**What you need to do:** Below are records to be repeated in full. Give them exactly.

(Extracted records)
First-principles data

KTlZn2As2 [P-3m1] / r2SCAN-L / atomic volume: 25.9 Å3/atom
intermetallic Ba3Sc2Bi4 [C2/m], -1.5% (100) biaxial strain / r²SCAN / computed energy band gap: 0.52 eV
ZnSe [R3m], +1% biaxial strain in the (0001) plane / r²SCAN / electron band mass: 0.12 m_e; vs experimental value: unstrained ZnSe (zincblende, F-43m): electron mass 0.17 m_e (300 K, density-of-states)
FeGaO4 [I41md], +1.6% biaxial strain in the (001) plane / r²SCAN (remark: doubtful) / ΔE vs. the undeformed cell: 5.354 meV/atom
tungsten titanium nitride W5TiN6 [P3m1] / rev-vdW-DF2 / electronic DOS in a window of about ±0.4 eV centered on the Fermi energy: 0.585 states/eV per atom
intermetallic TiAgCo2 [P4/mmm] / GGA-PBEsol / polycrystalline longitudinal sound velocity: 6.034 km s⁻¹ / vt (polycrystal): 3.333 km s⁻¹ / Debye temperature from elastic wave velocities: 474.8 K
Na2BeGeSb2 [P3m1] / AM05+SOC / computed energy band gap: 0.52 eV
intermetallic LiYCu4 [F-43m] / r²SCAN / electronic DOS in a window of about ±0.2 eV centered on the Fermi energy: 0.619 states/eV per atom
nickel oxide NiO2 [I41/amd] / SevenNet-0 (machine-learned potential) (remark: doubtful: it includes the strain energy of another functional's geometry) / relative total energy (P-3m1 phase taken as zero): 214.6 meV/atom
strontium hafnium selenide SrHfSe3 [I4/mcm] / GGA-PBEsol / lowest ω_opt(Γ) (< 0 if imaginary): -44.35 cm^-1
lead cadmium tin selenide Pb5CdSn2Se8 [Cm] / N12 / ΔHf: -0.43 eV atom⁻¹
Sc3InGa2Al4As10 [C2] / r²SCAN / electron band mass: 0.40 m_e
Ga2CrTeO8 [Cmmm] / PBEsol+U / largest single-site spin moment (m_max): 2.057 Bohr magnetons
intermetallic Ti7Ni [Im-3m] / GGA-PBEsol / atomic volume: 15.5 Å3/atom
gallium telluride Ga2Te5 [C2/m] / r²SCAN / computed energy band gap: 0.00 eV; vs experimental value: Ga2Te5 (I4/m): smallest direct gap 1.36 eV (film, optical absorption corrected for scattering)
cesium gold mercury selenide CsAuHgSe2 [Cmme], in the CsAuHgS2 lattice / GGA-PBEsol / Debye temperature from elastic wave velocities: 113.8 K
zinc tin sulfide ZnSnS2 [Pmmm] / GGA-PBEsol / electronic DOS in a window of about ±0.4 eV centered on the Fermi energy: 0.140 states/eV per atom
spinel CuRh2Se4, -1.5% (100) biaxial strain / r²SCAN / density ρ: 7.187 g/cm^3 / mean nearest-neighbor separation: 2.406 Å / shortest Rh–X distance (X in the first shell): 2.474 Å / longest Rh–neighbour distance in the first coordination sphere: 2.484 Å / strain perpendicular to the (100) plane: 1.853 %
cadmium aluminum oxide CdAl2O4 [P-42m] / B3PW91 / computed minimum direct band gap: 4.416 eV
BaTiRuO6 [P-31m], at 1.5 GPa / r²SCAN / atomic volume: 14.4 Å3/atom
Mo2SSe3 [P3m1], -3% biaxial strain in the (0001) plane / rev-vdW-DF2 / atomic volume: 18.9 Å3/atom
FeCo5Ge2 [I4/mmm] / MACE-MPA-0 (machine-learned potential) / G_Hill: 37.62 GPa / Young's modulus (Voigt–Reuss–Hill average): 106.1 GPa / C11: 318.0 GPa / C12: 87.44 GPa / C13: 171.9 GPa / C33: 275.2 GPa
TaMnIr2 [Pmmm], +1.5% biaxial strain in the (001) plane / r2SCAN-L (remark: not the ground state) / electronic DOS in a window of about ±0.4 eV centered on the Fermi energy: 0.747 states/eV per atom
lithium magnesium cobalt nitride Li2MgCoN2 [R3m] / r²SCAN (remark: not the ground state; doubtful) / atomic volume: 9.7 Å3/atom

**Output below:**
First-principles data

KTlZn2As2 [P-3m1] / r2SCAN-L / atomic volume: 25.9 Å3/atom
intermetallic Ba3Sc2Bi4 [C2/m], -1.5% (100) biaxial strain / r²SCAN / computed energy band gap: 0.52 eV
ZnSe [R3m], +1% biaxial strain in the (0001) plane / r²SCAN / electron band mass: 0.12 m_e; vs experimental value: unstrained ZnSe (zincblende, F-43m): electron mass 0.17 m_e (300 K, density-of-states)
FeGaO4 [I41md], +1.6% biaxial strain in the (001) plane / r²SCAN (remark: doubtful) / ΔE vs. the undeformed cell: 5.354 meV/atom
tungsten titanium nitride W5TiN6 [P3m1] / rev-vdW-DF2 / electronic DOS in a window of about ±0.4 eV centered on the Fermi energy: 0.585 states/eV per atom
intermetallic TiAgCo2 [P4/mmm] / GGA-PBEsol / polycrystalline longitudinal sound velocity: 6.034 km s⁻¹ / vt (polycrystal): 3.333 km s⁻¹ / Debye temperature from elastic wave velocities: 474.8 K
Na2BeGeSb2 [P3m1] / AM05+SOC / computed energy band gap: 0.52 eV
intermetallic LiYCu4 [F-43m] / r²SCAN / electronic DOS in a window of about ±0.2 eV centered on the Fermi energy: 0.619 states/eV per atom
nickel oxide NiO2 [I41/amd] / SevenNet-0 (machine-learned potential) (remark: doubtful: it includes the strain energy of another functional's geometry) / relative total energy (P-3m1 phase taken as zero): 214.6 meV/atom
strontium hafnium selenide SrHfSe3 [I4/mcm] / GGA-PBEsol / lowest ω_opt(Γ) (< 0 if imaginary): -44.35 cm^-1
lead cadmium tin selenide Pb5CdSn2Se8 [Cm] / N12 / ΔHf: -0.43 eV atom⁻¹
Sc3InGa2Al4As10 [C2] / r²SCAN / electron band mass: 0.40 m_e
Ga2CrTeO8 [Cmmm] / PBEsol+U / largest single-site spin moment (m_max): 2.057 Bohr magnetons
intermetallic Ti7Ni [Im-3m] / GGA-PBEsol / atomic volume: 15.5 Å3/atom
gallium telluride Ga2Te5 [C2/m] / r²SCAN / computed energy band gap: 0.00 eV; vs experimental value: Ga2Te5 (I4/m): smallest direct gap 1.36 eV (film, optical absorption corrected for scattering)
cesium gold mercury selenide CsAuHgSe2 [Cmme], in the CsAuHgS2 lattice / GGA-PBEsol / Debye temperature from elastic wave velocities: 113.8 K
zinc tin sulfide ZnSnS2 [Pmmm] / GGA-PBEsol / electronic DOS in a window of about ±0.4 eV centered on the Fermi energy: 0.140 states/eV per atom
spinel CuRh2Se4, -1.5% (100) biaxial strain / r²SCAN / density ρ: 7.187 g/cm^3 / mean nearest-neighbor separation: 2.406 Å / shortest Rh–X distance (X in the first shell): 2.474 Å / longest Rh–neighbour distance in the first coordination sphere: 2.484 Å / strain perpendicular to the (100) plane: 1.853 %
cadmium aluminum oxide CdAl2O4 [P-42m] / B3PW91 / computed minimum direct band gap: 4.416 eV
BaTiRuO6 [P-31m], at 1.5 GPa / r²SCAN / atomic volume: 14.4 Å3/atom
Mo2SSe3 [P3m1], -3% biaxial strain in the (0001) plane / rev-vdW-DF2 / atomic volume: 18.9 Å3/atom
FeCo5Ge2 [I4/mmm] / MACE-MPA-0 (machine-learned potential) / G_Hill: 37.62 GPa / Young's modulus (Voigt–Reuss–Hill average): 106.1 GPa / C11: 318.0 GPa / C12: 87.44 GPa / C13: 171.9 GPa / C33: 275.2 GPa
TaMnIr2 [Pmmm], +1.5% biaxial strain in the (001) plane / r2SCAN-L (remark: not the ground state) / electronic DOS in a window of about ±0.4 eV centered on the Fermi energy: 0.747 states/eV per atom
lithium magnesium cobalt nitride Li2MgCoN2 [R3m] / r²SCAN (remark: not the ground state; doubtful) / atomic volume: 9.7 Å3/atom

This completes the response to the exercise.